President Trump is now playing with Chairman Xi like a mouse in a maze.
Trump wants to go to the full confrontation position. Donald J Trump has been talking about this for thirty years. Additionally, for the past two years he has strategically laid the groundwork and aligned the allies needed for this final confrontation. President Trump is looking for an excuse to apply the scale of tariffs on China that will crush their U.S. export business – and – force them into massive state subsidies to retain their manufacturing model. This approach creates pressure to retract from preexisting global financial obligations.
President Trump has threatened more tariffs and more consequential action as it relates to non-tariff barriers, IP protection, forced technology transfers etc. as a result of China reneging on their prior agreement. In essence, President Trump has put Chairman Xi under threat. Beijing’s traditional and cultural position would be no-meeting and no negotiation while under threats.
However, as a baseline disposition President Trump doesn’t want Xi Jinping to meet with him. The appearance of a ‘slight’ is the opening Trump can exploit to apply the 25% tariffs to the remaining $350 billion of imported Chinese goods. This will crush his adversary.
So what does President Trump do… while the tariff threat and trade punishment looms (and he keeps reminding everyone of it), he levels massive amounts of praise upon Chairman Xi making the pressure almost unbearable.
Laughably, U.S. President Trump is wearing the panda mask, and simultaneously applying the dragon approach. Yes, Trump is using China’s own duplicitous strategy against them.
Chairman Xi cannot meet with President Trump or his appearance implies a willingness to negotiate terms; and that reverses the dismissive position previously outlined by Beijing when they rebuked the earlier agreement.

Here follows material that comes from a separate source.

42.8], [-3.23, 6.78, 43.02], [-7.64, 5.55, 43.01], [-5.41, 5.85, 42.99], [-7.41, 0.08, 42.68], [-5.78, 3.53, 42.58], [-10.26, 3.69, 42.25], [-8.41, 0.85, 41.6], [-12.74, 1.36, 41.69], [-9.39, -5.14, 41.49], [-1.82, 5.42, 41.37], [-10.75, -0.96, 41.26], [-4.1, 4.56, 41.08], [-10.52, 1.63, 40.85], [-11.83, 3.87, 40.2], [-8.45, 3.08, 40.22], [-7.14, 0.79, 39.46], [-7.52, 5.47, 39.37], [-2.73, 6.51, 39.33], [-9.81, -2.02, 39.3], [-8.04, 3.98, 38.96], [-9.39, 0.46, 38.87], [-11.61, 1.67, 38.61], [-7.01, 3.07, 38.07], [-9.21, 4.29, 37.83], [-10.53, 0.81, 37.75], [-6.86, -3.08, 37.44], [-4.49, 4.81, 37.43], [-11.05, -0.7, 37.34], [-11.48, 3.95, 37.23], [-10.1, 1.71, 36.49], [-6.8, 0.89, 36.51], [-8.17, 3.14, 35.77], [-3.0, 6.67, 35.66], [-7.8, 5.62, 35.56], [-5.44, 5.94, 35.55], [-7.22, -0.01, 35.25], [-5.89, 3.48, 35.16], [-10.33, 3.89, 34.92], [-8.26, 0.87, 34.35], [-12.69, 1.28, 34.12], [-9.48, -5.06, 34.03], [-1.79, 5.38, 33.72], [-10.79, -0.87, 33.71], [-4.23, 4.64, 33.62], [-10.42, 1.62, 33.51], [-11.8, 3.87, 32.77], [-8.48, 3.04, 32.78], [-7.11, 0.8, 32.04], [-7.55, 5.46, 31.94], [-2.74, 6.51, 31.84], [-9.83, -2.0, 31.83], [-8.06, 3.95, 31.52], [-9.38, 0.46, 31.44], [-11.57, 1.69, 31.2], [-6.96, 3.12, 30.66], [-9.2, 4.29, 30.4], [-10.55, 0.78, 30.32], [-6.86, -3.05, 29.96], [-4.52, 4.77, 29.92], [-11.09, -0.71, 29.93], [-11.47, 3.96, 29.83], [-10.12, 1.69, 29.07], [-6.81, 0.97, 29.17], [-8.04, 3.15, 28.4], [-3.1, 6.68, 28.31], [-7.77, 5.7, 28.05], [-5.43, 5.92, 27.87], [-7.24, 0.08, 27.88], [-5.87, 3.5, 27.33], [-10.17, 3.88, 27.63], [-8.27, 1.04, 27.05], [-12.77, 1.27, 26.87], [-9.27, -5.05, 26.68], [-1.83, 5.44, 26.49], [-10.96, -0.78, 26.47], [-3.9, 4.33, 25.76], [-10.53, 1.53, 26.52], [-11.3, 3.91, 25.36]], "relaxed_positions_A": [[-7.57, -2.18, 6.57], [-9.46, -1.09, 7.63], [-9.46, -3.28, 8.2], [-9.46, -1.09, 9.89], [-11.36, 0.0, 10.45], [-7.57, -2.19, 11.51], [-7.57, 0.0, 12.86], [-7.57, -2.19, 13.91], [-9.47, -1.09, 14.47], [-7.57, -2.19, 16.18], [-9.47, -1.09, 16.74], [-9.47, -3.28, 17.79], [-9.5, -1.1, 19.14], [-11.37, -0.03, 20.14], [-7.58, -2.17, 20.66], [-7.55, 0.01, 22.38], [-7.58, -2.16, 22.85], [-9.4, -1.08, 23.94], [-9.46, 1.1, 6.57], [-11.36, 2.19, 7.63], [-11.36, 0.0, 8.2], [-11.36, 2.19, 9.89], [-0.0, 0.0, 10.45], [-9.47, 1.09, 11.51], [-9.47, 3.28, 12.86], [-9.47, 1.09, 13.91], [-11.36, 2.19, 14.47], [-9.47, 1.09, 16.18], [-11.36, 2.19, 16.74], [-11.36, 0.0, 17.79], [-11.38, 2.16, 19.14], [-11.36, -6.55, 20.21], [-9.45, 1.11, 20.69], [-9.54, 3.31, 22.47], [-9.45, 1.05, 22.88], [-11.25, 1.61, 24.19], [-3.78, -2.18, 6.57], [-5.68, -1.09, 7.63], [-7.57, 6.56, 8.2], [-5.68, -1.09, 9.89], [-7.57, 0.0, 10.45], [-5.68, 7.65, 11.51], [-3.79, 0.0, 12.86], [-5.68, 7.65, 13.91], [-5.68, -1.09, 14.47], [-5.68, 7.65, 16.18], [-5.68, -1.09, 16.74], [-7.57, 6.56, 17.79], [-5.63, -1.08, 19.16], [-7.53, 0.03, 20.14], [-3.75, -2.14, 20.84], [-3.82, 0.08, 22.72], [-5.68, 7.61, 23.09], [-5.85, -1.19, 24.19], [-5.68, 1.1, 6.57], [-7.57, 2.19, 7.63], [-7.57, 0.0, 8.2], [-7.57, 2.19, 9.89], [-9.47, 3.28, 10.45], [-5.68, 1.09, 11.51], [-5.68, 3.28, 12.86], [-5.68, 1.09, 13.91], [-7.57, 2.19, 14.47], [-5.68, 1.09, 16.18], [-7.57, 2.19, 16.74], [-7.57, 0.0, 17.79], [-7.55, 2.2, 19.14], [-9.5, 3.3, 20.19], [-5.65, 1.1, 20.78], [-5.66, 3.26, 22.51], [-5.78, 1.13, 23.16], [-7.74, 2.2, 24.03], [-7.57, 4.38, 6.57], [-9.46, 5.46, 7.63], [-9.46, 3.28, 8.2], [-7.57, -4.37, 9.89], [-9.47, -3.28, 10.45], [-7.57, 4.37, 11.51], [-7.57, 6.56, 12.86], [-7.57, 4.37, 13.91], [-9.47, 5.46, 14.47], [-7.57, 4.37, 16.18], [-9.47, 5.46, 16.74], [-9.47, 3.28, 17.79], [-9.44, 5.46, 19.14], [-9.48, -3.33, 20.16], [-7.57, 4.36, 20.77], [-5.68, -3.24, 22.36], [-7.59, 4.37, 22.98], [-7.19, -4.13, 24.25], [-1.89, 1.1, 6.57], [-3.79, 2.19, 7.63], [-3.78, 0.0, 8.2], [-3.79, 2.19, 9.89], [-5.68, 3.28, 10.45], [-1.89, 1.09, 11.51], [-1.89, 3.28, 12.86], [-1.89, 1.09, 13.91], [-3.79, 2.19, 14.47], [-1.89, 1.09, 16.18], [-3.79, 2.19, 16.74], [-3.79, 0.0, 17.79], [-3.76, 2.18, 19.18], [-5.66, 3.27, 20.23], [-1.87, 1.07, 20.85], [-2.01, 3.26, 22.59], [-1.77, 1.06, 23.18], [-2.13, 1.39, 25.31], [-3.78, 4.38, 6.57], [-5.68, 5.46, 7.63], [-5.68, 3.28, 8.2], [-5.68, 5.47, 9.89], [-5.68, -3.28, 10.45], [-3.79, 4.37, 11.51], [-3.79, 6.56, 12.86], [-3.79, 4.37, 13.91], [-5.68, 5.46, 14.47], [-3.79, 4.37, 16.18], [-5.68, 5.46, 16.74], [-5.68, 3.28, 17.79], [-5.68, 5.49, 19.17], [-5.65, -3.26, 20.17], [-3.81, 4.38, 20.79], [-3.78, 6.52, 22.52], [-3.86, 4.41, 23.18], [-5.84, 5.47, 24.0], [-9.46, -5.46, 6.57], [-11.36, -4.37, 7.63], [-13.25, 3.28, 8.2], [-11.36, -4.37, 9.89], [-1.89, 3.28, 10.45], [-11.36, 4.37, 11.51], [-9.47, -3.28, 12.86], [-11.36, 4.37, 13.91], [-11.36, -4.37, 14.47], [-11.36, 4.37, 16.18], [-11.36, -4.37, 16.74], [-13.25, 3.28, 17.79], [-11.4, -4.39, 19.14], [-1.95, 3.25, 20.28], [-9.49, -5.47, 20.7], [-9.39, -3.31, 22.42], [-9.47, -5.43, 23.17], [-11.3, -4.22, 24.01], [-11.36, -2.18, 6.57], [-1.89, 5.46, 7.63], [-1.89, 3.28, 8.2], [-1.89, 5.47, 9.89], [-3.79, 6.56, 10.45], [-11.36, -2.19, 11.51], [-11.36, 0.0, 12.86], [-11.36, -2.19, 13.91], [-1.89, 5.46, 14.47], [-11.36, -2.19, 16.18], [-1.89, 5.46, 16.74], [-1.89, 3.28, 17.79], [-1.9, 5.45, 19.17], [-3.79, 6.55, 20.22], [-11.38, -2.27, 20.77], [-11.36, -0.06, 22.32], [-11.3, -2.2, 22.97], [-1.76, 5.53, 24.07], [-1.89, 7.65, 6.57], [-3.79, 8.74, 7.63], [-3.78, 6.56, 8.2], [-1.89, -1.09, 9.89], [-3.79, 0.0, 10.45], [-1.89, 7.65, 11.51], [-1.89, 9.84, 12.86], [-1.89, 7.65, 13.91], [-3.79, 8.74, 14.47], [-1.89, 7.65, 16.18], [-3.79, 8.74, 16.74], [-3.79, 6.56, 17.79], [-1.9, -1.08, 19.16], [-3.77, 0.03, 20.3], [-1.92, 7.66, 20.76], [-13.16, 3.24, 22.54], [-1.86, 7.63, 22.97], [-3.79, 8.65, 24.12], [-2.54, 9.37, 43.83], [-1.4, 1.56, 42.8], [-7.97, -1.41, 43.02], [-1.01, 3.92, 43.01], [-10.15, -2.33, 42.98], [-2.68, 8.28, 42.67], [-10.51, -4.65, 42.57], [-3.63, 2.06, 42.24], [-1.79, -0.77, 41.6], [-6.11, -0.27, 41.68], [-4.66, 3.06, 41.49], [-6.55, -2.77, 41.37], [-6.02, 7.24, 41.26], [-8.83, -3.62, 41.07], [-3.9, -0.0, 40.84], [-5.2, 2.25, 40.2], [-1.82, 1.45, 40.21], [-2.41, 9.0, 39.46], [-0.89, 3.85, 39.36], [-7.46, -1.67, 39.33], [-5.08, 6.18, 39.29], [-1.41, 2.35, 38.95], [-2.76, -1.17, 38.86], [-4.98, 0.04, 38.61], [-0.39, 1.44, 38.06], [-2.58, 2.67, 37.83], [-3.9, -0.82, 37.74], [-2.13, 5.13, 37.44], [-9.22, -3.38, 37.42], [-4.42, -2.33, 37.33], [-4.85, 2.33, 37.22], [-3.48, 0.08, 36.48], [-2.06, 9.1, 36.5], [-1.54, 1.51, 35.76], [-7.73, -1.51, 35.65], [-1.17, 4.0, 35.56], [-10.18, -2.25, 35.54], [-2.48, 8.19, 35.24], [-10.62, -4.71, 35.15], [-3.7, 2.26, 34.92], [-1.63, -0.76, 34.34], [-6.07, -0.35, 34.11], [-4.75, 3.14, 34.02], [-6.52, -2.81, 33.71], [-6.05, 7.34, 33.7], [-8.96, -3.54, 33.61], [-3.8, -0.01, 33.5], [-5.17, 2.24, 32.76], [-1.85, 1.41, 32.78], [-2.38, 9.01, 32.04], [-0.92, 3.83, 31.93], [-7.47, -1.68, 31.84], [-5.1, 6.21, 31.82], [-1.43, 2.32, 31.52], [-2.76, -1.17, 31.43], [-4.94, 0.06, 31.2], [-0.36, 1.48, 30.63], [-2.6, 2.66, 30.41], [-3.9, -0.82, 30.3], [-2.15, 5.11, 30.03], [-9.2, -3.39, 29.99], [-4.41, -2.32, 29.83], [-4.82, 2.32, 29.74], [-3.51, 0.14, 29.07], [-2.04, 9.05, 29.19], [-1.5, 1.49, 28.33], [-7.84, -1.38, 28.29], [-1.2, 3.95, 28.11], [-10.14, -2.28, 28.01], [-2.56, 8.22, 27.91], [-10.57, -4.83, 27.65], [-3.71, 2.22, 27.45], [-1.77, -0.71, 27.19], [-6.02, -0.37, 26.91], [-4.63, 3.0, 26.32], [-6.52, -2.65, 26.31], [-6.1, 7.37, 26.14], [-8.74, -3.52, 26.44], [-3.81, -0.15, 26.27], [-4.94, 1.94, 25.13], [-7.27, 1.17, 43.83], [-8.02, 3.2, 42.8], [-3.23, 6.79, 43.02], [-7.64, 5.56, 43.01], [-5.41, 5.86,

A meeting now would appear as weak.
However, if Xi refuses the G20 meeting he will be walking into a trap and allowing President Trump to take all adversarial action that could indeed collapse Xi’s economy.
Worse still, Beijing cannot fall-back-on their historic approach and begin shooting missiles from their proxy province of North Korea to attain leverage and negotiating position… because President Trump has already blunted that ability by meeting with Chairman Kim Jong Un.
Oh, the G20 is going to be epic.
…and LOL, the G20 is on Trump’s home ASEAN turf, Japan, with Trump’s good friend and golf partner Prime Minister Abe.